Pro-tip: Wait awhile after you write your intro to reread it. This way you’ll have some time to get it out of your head so you can look at it with fresh eyes.
3) Use the Fog Index
We’ve all written something we believe makes sense, only to show to someone outside our industry who has no clue what we’re saying. Or, we might think that a sentence we wrote sounds great until someone reads it through and can’t follow it from the beginning to the end.
If this is the case, you can use the Fog Index or the Flesch Reading Ease formula. Both of these formulas give your piece a reading ease rating and help you determine your piece’s problem areas, such as long sentences.
Pro-tip: Read your writing aloud. This will give you a better idea of whether your sentences are too long. If you are out of breath by the end of a sentence, consider changing it. Also, look into replacing technical words (e.g., replacing myocardial infarction with heart attack).
4) Use a Thesaurus
Try to vary the words you use. Depending on your industry and your audience, this could mean choosing more sophisticated words or simply using a variety of words to keep your writing from sounding repetitive.
Don’t forget clarity is most important. Do not use synonyms for the sake of using them. Use a thesaurus to identify words that add clarity to your writing.
Pro-tip: Don’t go crazy. Even though it is good to expand your vocabulary, remember to use words your audience will understand, e.g., use pinched nerve instead of radiculopathy when writing for a general audience.
5) Consider Your Medium
Remember that your content will look different on different mediums. If you want your content to be mobile-friendly, keep your paragraphs short and use other formatting that makes the content user-friendly.
Pro-tip: Check the content on your phone. See how long the paragraphs are, and if you think the paragraphs are too long, try to make them shorter.
6) Avoid Passive Voice
It may seem easier to write in passive voice because that’s how a lot of people speak.
However, writing in active voice will make your writing stronger in most cases.

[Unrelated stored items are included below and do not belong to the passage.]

{"compound": "orthorhombic Ti2HfSiO8", "space_group": "Cmm2", "system": "vanadium on the Ti site (site 2 of 2), 1 in 4", "method": "DFT (PBEsol)", "calculated HOMO-LUMO gap [eV]": 0.000}
{"compound": "Ba3Hf2ZrO9", "space_group": "P-3m1", "system": "Bi substituting for Hf, 1 in 6", "method": "PBE0", "calculated HOMO-LUMO gap [eV]": 2.038, "net μ_spin per cell [μB]": 1, "largest single-site spin moment (m_max) [μB]": 0.194}
{"compound": "orthorhombic LiCNS", "space_group": "Pnma", "system": "neutral C-on-S antisite defect (C(S)), 32-atom cell", "method": "HSE06 hybrid DFT", "calculated HOMO-LUMO gap [eV]": 2.424, "net μ_spin per cell [μB]": 2, "largest single-site spin moment (m_max) [μB]": 0.670}
{"compound": "chalcopyrite CuGaS2", "space_group": "I-42d", "system": "Zn substituting for Ga, 1 in 8", "method": "r2SCAN meta-GGA", "calculated HOMO-LUMO gap [eV]": 0.000}
{"compound": "ferroelectric orthorhombic hafnia", "system": "W on the Hf site (W(Hf)), 1 in 8", "method": "GW (G0W0 from r²SCAN)", "calculated HOMO-LUMO gap [eV]": 2.814}
{"compound": "cubic PbHgNaSb", "space_group": "F-43m", "system": "Se on the Sb site (Se(Sb)), 1 in 8", "method": "r2SCAN meta-GGA", "calculated HOMO-LUMO gap [eV]": 0.000}
{"compound": "CsRbPdS2", "space_group": "Imm2", "system": "neutral Pd vacancy, 35-atom cell", "method": "HSE06 hybrid DFT", "calculated HOMO-LUMO gap [eV]": 1.332, "net μ_spin per cell [μB]": 2, "largest single-site spin moment (m_max) [μB]": 0.331}
{"compound": "BaCuN", "space_group": "P42/mmc", "system": "Cs substituting for Ba, 1 in 8", "method": "HSE06 hybrid DFT", "calculated HOMO-LUMO gap [eV]": 0.000}
{"compound": "cubic copper(I) tetracyanoborate", "space_group": "P-43m", "system": "Ru on the Cu site (Ru(Cu)), 1 in 4", "method": "BLYP", "calculated HOMO-LUMO gap [eV]": 1.369}
{"compound": "monoclinic ordered InP0.4As0.2Sb0.4", "space_group": "Cm", "system": "neutral interstitial H (H(i)), 30-atom cell", "method": "DFT (PBEsol)", "calculated HOMO-LUMO gap [eV]": 0.000}
{"compound": "rhombohedral AlB6N4P3", "space_group": "R3m", "system": "Ge on the B site (Ge(B)) (site 2 of 6), 5.56% Ge", "method": "HSE06 hybrid DFT", "calculated HOMO-LUMO gap [eV]": 0.000}
{"compound": "rhombohedral NiRuTa2Si2", "space_group": "R3m", "system": "neutral Si vacancy (V(Si)) (4-fold site), 24-atom cell", "method": "optB88-vdW", "calculated HOMO-LUMO gap [eV]": 0.000}
{"compound": "rhombohedral ordered Cd0.5Zn1.5SnO4", "space_group": "R-3m", "method": "vdW-DF-cx", "calculated HOMO-LUMO gap [eV]": 0.396}
{"compound": "Hf3Se2", "system": "neutral Hf vacancy (8-fold site) in a sheet, 20-atom cell", "method": "HSEsol", "calculated HOMO-LUMO gap [eV]": 0.000}
{"compound": "monoclinic Bi2SSe2", "space_group": "C2/m", "system": "Ge on the Bi site (Ge(Bi)), 1 in 14", "method": "GW (G0W0 from r²SCAN)", "calculated HOMO-LUMO gap [eV]": 0.258}
{"compound": "orthorhombic ordered Si0.5Ge0.375Sn0.125", "space_group": "Amm2", "method": "DFT (PBEsol)", "calculated HOMO-LUMO gap [eV]": 0.000}
{"compound": "WMoS2Te2", "space_group": "P-3m1", "system": "neutral S-on-W antisite, 48-atom cell", "method": "r²SCAN+rVV10", "calculated HOMO-LUMO gap [eV]": 0.000}
{"compound": "IrAs3", "space_group": "Im-3", "system": "Ru substituting for Ir, 1 in 8", "method": "HLE17", "calculated HOMO-LUMO gap [eV]": 0.000}
{"compound": "triclinic ordered In1.5Ga4.5Al6GeAs11", "space_group": "P1", "system": "close pair", "method": "DFT (PBEsol)", "calculated HOMO-LUMO gap [eV]": 0.362}
{"compound": "triclinic FeGe3", "space_group": "P-1", "system": "neutral Ge vacancy (V(Ge)) (site 3 of 3), 32-atom cell", "method": "DFT-LDA", "calculated HOMO-LUMO gap [eV]": 0.000}
{"compound": "chalcopyrite magnesium silicon phosphide", "space_group": "I-42d", "system": "Mo on the Mg site (Mo(Mg)), 10% Mo", "method": "HSE06 hybrid DFT", "calculated HOMO-LUMO gap [eV]": 1.055}
{"compound": "trigonal ordered Hf0.75Ti0.25S0.5Se1.5", "space_group": "P3m1", "method": "DFT-LDA", "calculated HOMO-LUMO gap [eV]": 0.037}
{"compound": "monoclinic ordered In0.125Al0.875P0.5As0.5", "space_group": "Pm", "system": "neutral P vacancy (V(P)) (site 4 of 4), 32-atom cell", "method": "DFT (PBEsol)", "calculated HOMO-LUMO gap [eV]": 0.000}
{"compound": "tetragonal TiSn2O4", "space_group": "P4_2/mbc", "system": "C on the O site (C(O)) (next to 1 Sn and 2 Ti), 1 in 16", "method": "ωB97X", "calculated HOMO-LUMO gap [eV]": 4.758}
{"compound": "keatite (silica)", "space_group": "P4_32_12", "system": "Zn on the Si site (Zn(Si)) (site 1 of 2), 1 in 12", "method": "DD-PBE0", "calculated HOMO-LUMO gap [eV]": 4.659, "net μ_spin per cell [μB]": 2, "largest single-site spin moment (m_max) [μB]": 0.447}
{"compound": "hexagonal AlB2P3", "space_group": "P6_3mc", "system": "Si on the B site (Si(B)) (site 2 of 2), 1 in 16", "method": "BEEF-vdW", "calculated HOMO-LUMO gap [eV]": 0.000}
{"compound": "cubic CoLiCs2C6N6", "space_group": "Fm-3m", "system": "neutral N-on-C antisite defect (N(C)), 32-atom cell", "method": "DFT-LDA", "calculated HOMO-LUMO gap [eV]": 0.526}
{"compound": "monoclinic ordered InP0.125As0.75Sb0.125", "space_group": "Cm", "system": "neutral Sb-on-As antisite defect (Sb(As)) (site 5 of 6), 32-atom cell", "method": "DFT (PBEsol)", "remark": "doubtful: it relaxed to a cell whose proportions differ from the given one's by over 8%", "calculated HOMO-LUMO gap [eV]": 0.000}
{"compound": "monoclinic ordered In0.5Al0.5Se", "space_group": "Cc", "system": "As on the Se site (As(Se)) (site 2 of 2), 1 in 16", "method": "HSE06 hybrid DFT", "remark": "doubtful: a missing or small moment may come from starting with too little spin, or none", "calculated HOMO-LUMO gap [eV]": 0.000}
{"compound": "monoclinic Ga8N3P3Sb2", "space_group": "Pm", "system": "neutral interstitial Li (Li(i)), 32-atom cell", "method": "HSE06 hybrid DFT", "calculated HOMO-LUMO gap [eV]": 0.000}
{"compound": "InGa3Al3N7", "space_group": "R3m", "system": "neutral Ga vacancy (site 2 of 3), 42-atom cell", "method": "HSE06 hybrid DFT", "calculated HOMO-LUMO gap [eV]": 0.646, "net μ_spin per cell [μB]": 3, "largest single-site spin moment (m_max) [μB]": 0.623}
{"compound": "triclinic Ga2In5CdAs6Sb2", "space_group": "P1", "system": "close pair", "method": "HSE06 hybrid DFT", "calculated HOMO-LUMO gap [eV]": 0.000}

Pro-tip: To determine whether you are using passive or active voice, use the “by zombies” method or activate the passive voice checker on Microsoft Word.

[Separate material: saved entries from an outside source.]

aqueous reaction H3PO4 + Sc(OH)2(NHSc(OH)2(H2O))(H2O) → Sc(OH)2(OP(O)(OH)2)(H2O) + Sc(OH)2(NH2)(H2O), 1 M in pure H2O, no dissociation, no explicit solvent waters / ωB97M-V/C-PCM//B3LYP-D4 (remark: checked against only a few measurements) / reaction Gibbs energy Δ_rG at 25 °C: -97.1 kJ/mol
W(O)2(OH)(OW(O)2(OH)) → W(O)2(OH)(OP(O)(OH)2) step in water (H3PO4 consumed, W(O)2(OH)2 produced), 1 M in pure H2O, no dissociation, no explicit solvent waters / DLPNO-CCSD(T)/CBS//B3LYP-D4 plus ωB97M-V/SMD solvation (remark: checked against only a few measurements) / reaction Gibbs energy Δ_rG at 25 °C: 20.1 kJ/mol
formation of H2O and Ge(SiH3)3(OSiH3) from H2O2 and Ge(SiH3)4 in aqueous solution, 1 M in pure H2O, no dissociation, no explicit solvent waters / ωB97M-V/C-PCM//B3LYP-D4 (remark: checked against only a few measurements) / reaction Gibbs energy Δ_rG at 25 °C: -398.9 kJ/mol
formation of Si(CH3)(OOH)(OSiH3)2 and SiH3(OH) from Si(CH3)(OSiH3)3 and H2O2 in aqueous solution, 1 M in pure H2O, no dissociation, no explicit solvent waters / ωB97M-V/C-PCM//B3LYP-D4 (remark: checked against only a few measurements) / reaction Gibbs energy Δ_rG at 25 °C: 27.6 kJ/mol
aqueous reaction between SiF3(N(SiH3)2) and H2O2 yielding SiF3(OOH) plus SiH3(NHSiH3), 1 M in pure H2O, no dissociation, no explicit solvent waters / LC-ωPBE-D3(BJ)/SMD//B3LYP-D4 (remark: checked against only a few measurements) / reaction Gibbs energy Δ_rG at 25 °C: 10.9 kJ/mol
the aqueous reaction H3PO4 + Zr(OH)3(OSi(OH)3) → Zr(OH)3(OP(O)(OH)2) + Si(OH)4, undissociated molecules at 1 mol/L in pure water, no explicit solvent / DLPNO-CCSD(T)/CBS//B3LYP-D4 plus ωB97M-V/SMD solvation (remark: checked against only a few measurements) / reaction Gibbs energy Δ_rG at 25 °C: -11.3 kJ/mol
the aqueous reaction H3PO4 + Ti(OH)3(OHf(OH)3) → P(O)(OH)2(OHf(OH)3) + Ti(OH)4, undissociated molecules at 1 mol/L in pure water, no explicit solvent / PBE0-D3(BJ)/SMD//B3LYP-D4 (remark: checked against only a few measurements) / reaction Gibbs energy Δ_rG at 25 °C: -11.1 kJ/mol
the aqueous reaction H2O + GeH(GeH3)2(SiH3) → H2 + Ge(OH)(GeH3)2(SiH3), undissociated molecules at 1 mol/L in pure water, no explicit solvent / r2SCAN-D4/SMD//B3LYP-D4 (remark: checked against only a few measurements) / reaction Gibbs energy Δ_rG at 25 °C: 6.2 kJ/mol
formation of SiH2(OH)2 and Si2H6 from H2O and SiH2(OH)(SiH2SiH3) in aqueous solution, 1 M in pure H2O, no dissociation, no explicit solvent waters / DLPNO-CCSD(T)/CBS//B3LYP-D4 plus ωB97M-V/SMD solvation (remark: checked against only a few measurements) / reaction Gibbs energy Δ_rG at 25 °C: -110.0 kJ/mol
reaction in water with H2O2 and Sn(OH)3(OSn(OH)3) as reactants and Sn(OH)3(OOH) and Sn(OH)4 as products, 1 M in pure H2O, no dissociation, no explicit solvent waters / PBE0-D3(BJ)/SMD//B3LYP-D4 (remark: checked against only a few measurements) / reaction Gibbs energy Δ_rG at 25 °C: 9.1 kJ/mol
the aqueous reaction H3PO4 + SiH(OSiH3)3 → P(O)(OH)2(OSiH(OSiH3)2) + SiH3(OH), undissociated molecules at 1 mol/L in pure water, no explicit solvent / ωB97M-V/SMD//B3LYP-D4 (remark: checked against only a few measurements) / reaction Gibbs energy Δ_rG at 25 °C: 12.5 kJ/mol / Δ_rE (electronic): 0.1 kJ/mol
the aqueous reaction HF + GeH2(GeH3)2 → GeHF(GeH3)2 + H2, undissociated molecules at 1 mol/L in pure water, no explicit solvent / ωB97M-V/C-PCM//B3LYP-D4 (remark: checked against only a few measurements) / reaction Gibbs energy Δ_rG at 25 °C: -24.4 kJ/mol
formation of GeH3(OH) and GeCl(OH)3 from H2O and GeCl(OH)2(OGeH3) in aqueous solution, 1 M in pure H2O, no dissociation, no explicit solvent waters / LC-ωPBE-D3(BJ)/SMD//B3LYP-D4 (remark: checked against only a few measurements) / reaction Gibbs energy Δ_rG at 25 °C: -0.6 kJ/mol
the aqueous reaction H2O + Si(OH)2(CH2Cl)(OSiH3) → SiH3(OH) + Si(OH)3(CH2Cl), undissociated molecules at 1 mol/L in pure water, no explicit solvent / PBE0-D3(BJ)/SMD//B3LYP-D4 (remark: checked against only a few measurements) / reaction Gibbs energy Δ_rG at 25 °C: 7.9 kJ/mol
formation of SiH3(OH) and Si(OH)3(OSiH3) from H2O and Si(OH)2(OSiH3)2 in aqueous solution, 1 M in pure H2O, no dissociation, no explicit solvent waters / ωB97M-V/SMD//B3LYP-D4 (remark: checked against only a few measurements) / reaction Gibbs energy Δ_rG at 25 °C: 6.2 kJ/mol / Δ_rE (electronic): 19.2 kJ/mol
aqueous reaction H3PO4 + Zn(OH)(OGa(OH)2(H2O))(H2O)2 → P(O)(OH)2(OGa(OH)2(H2O)) + Zn(OH)2(H2O)2, 1 M in pure H2O, no dissociation, no explicit solvent waters / DLPNO-CCSD(T)/CBS//B3LYP-D4 plus ωB97M-V/SMD solvation (remark: checked against only a few measurements) / reaction Gibbs energy Δ_rG at 25 °C: 25.1 kJ/mol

7) Consider a Different Approach
Remember that there are different ways to provide similar information. Don’t just fall back on a general template that can make your writing boring or blend in with the rest of the content out there. Try to think of new ways to get your point across. Consider tables, bullet lists, infographics, etc.
Pro-tip: Before writing, make a list of questions you think your reader wants answered. Then answer these questions to supply your readers with the information they need and want.
8) Check Out Some Apps/Resources
One of the best ways to become a better writer is to take advantage of the resources and apps out there designed to help you improve your writing.
Pro-tip: See which resources work best for you. Don’t give up if an app doesn’t work for you; try another one.
9) Always Proofread
Proofreading is arguably the most important part of becoming a better writer. In fact, it is so important that it was the subject of the very first Copy Corner. Proofreading will help you ensure you haven’t made any errors — factually or grammatically.
It can also help you determine what areas might need some improvement, e.g., weak intros.
Pro-tip: Wait a few hours before proofreading your writing. If you read it right after writing it, you may be more likely to miss any mistakes you’ve made.